Well I won't. You get the point. Is it me? Is collecting really that hard? Or is more the process than the result? Is it a sign of not being a finisher? I mean I had the best intentions on all of these collections. I'd like to think that there are more people like me, but you never know.

Tuesday, June 17, 2008

The Symbolic Sacrificial Lamb

Willie Randolph got fired today- very expected and he won't be the last this MLB season. After all, he was the manager of the NL club with the highest payroll and they're floundering at around .500.

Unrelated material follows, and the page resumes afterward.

Neural-network predictions for known or invented materials (not simulated directly).

ML-r²SCAN+rVV10 gives amorphous Ti28Te46Se26 (remark: a learned potential made the glass) a formation energy E_f of -0.6 eV per atom. ML-r²SCAN+rVV10 gives amorphous (ZnO)0.901(La2O3)0.099 (remark: a learned potential made the glass) a formation energy E_f of -2.0 eV per atom. ML-r²SCAN+rVV10 predicts that amorphous Ga10Ge50Se40 (at.%) (remark: a learned potential made the glass) has a formation energy E_f of -0.1 eV per atom. ML-r²SCAN+rVV10 gives amorphous Zr85Fe8Ta7 oxide (remark: a learned potential made the glass) a formation energy E_f of -3.5 eV per atom. ML-r²SCAN+rVV10 gives amorphous H49B18Ir13Zr20 at 2.376 g/cm³ (remark: a learned potential made the glass) a formation energy E_f of -0.3 eV per atom. ML-r²SCAN+rVV10 predicts that amorphous 74SnO2·14ZnO·7SiO2·5GeO2 (remark: a learned potential made the glass) has a formation energy E_f of -1.8 eV per atom. ML-r²SCAN+rVV10 predicts that amorphous Ga61Ag39 oxide (remark: a learned potential made the glass) has a formation energy E_f of -1.6 eV per atom. ML-r²SCAN gives amorphous Fe66Hf19B15 (remark: a learned potential made the glass) a formation energy E_f of 0.0 eV per atom.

As I count it, the Mets have at least $60MM in 2008 salary tied up in subpar producing players. We're talking Delgado, Pedro, Wagner, Alou and Hernandez- plus a few others who make less than $2MM per year. And did Randolph sign these guys? Is Randolph responsible for teaching these guys how to steal bases or hit a curve ball or not get injured, or be less than 35 years old? Is it his job to inspire these guys to play beyond their abilities? I mean isn't an $11MM salary enough to motivate a professional athlete? Or is their pay correlated with past glory? So Willie is the guy who gets the axe eh?

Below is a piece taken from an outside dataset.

# Learned estimates of DFT results for possibly hypothetical materials

hexagonal MoTe2(0001)/orthorhombic SrGd2O4(001) interface by ML-r2SCAN+rVV10 => minimum distance across the interface d_min 3.20 Å
AgGaZr5 in P4/mmm by ML-r2SCAN => fraction of daylight transmitted by a 10-nm-thick film 22.9 %
Sc3Au2Ga in P4/mmm by ML-r2SCAN => Pugh's ratio B/G 2.57
K2Sn2Se3 in Pmmn by ML-r2SCAN+rVV10 => predicted lowest direct bandgap 1.38 eV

Now I know that the manager's job is to make decisions on lineups and when to pinch hit or bring in a situational lefty and we all have plenty of examples of good and bad managerial decisions in pretty much any sport, but is it really the manager's fault? OK, well we all know of other examples of where managers were fired mid year and their replacements turned things around. Jack McKeon and Phil Garner come to mind in recent years.

But how do you rectify sunk money by firing the manager in Willie's case? We'll see if it works.

Oh by the way, if his firing is based on a combination of team salary and record, then here's who else should be fired immediately- Jim Leyland, Bobby Cox, John McClaren, and Joe Torre. $100MM team salary and you're below .500? You are obviously bad managers- I mean who's ever even heard of Leyland, Cox and Torre?

Bottom line is that all too often, the wrong guy gets canned for someone else's folly. Don't get me started on the salary cap...

Monday, June 16, 2008

Introduction

Lots of thoughts on blogging. I've attempted it before. I need one for my company. But just getting it done is the challenge. So I figured i'd start with a personal blog. See how that works out. I'll start off with a background on who I am and what I believe in.

Here's who I am:
I'm a self employeed real estate appraiser
I have a wife and two kids
I live in Queen Creek Arizona
I'm coming up on my 20 year high school reunion
I enjoy most sports from a spectator perspective but particularly enjoy baseball
I play golf at a manageable level but don't play it enough to really improve my game...
I live on a golf course (oh the irony)

Here's what I enjoy:
Family
Jesus
Justice
History
The Underdog
Trivia
The benefit of the doubt
Nostalgia
Music
Home improvement
Gardening

I guess I'll probably end up touching on some of these subjects through this blog, and of course more topics will come up as things evolve. But if you're reading this in 2009 and there are no subsequent posts, then you can guess where the Easton Blogging experiment of 2008 went.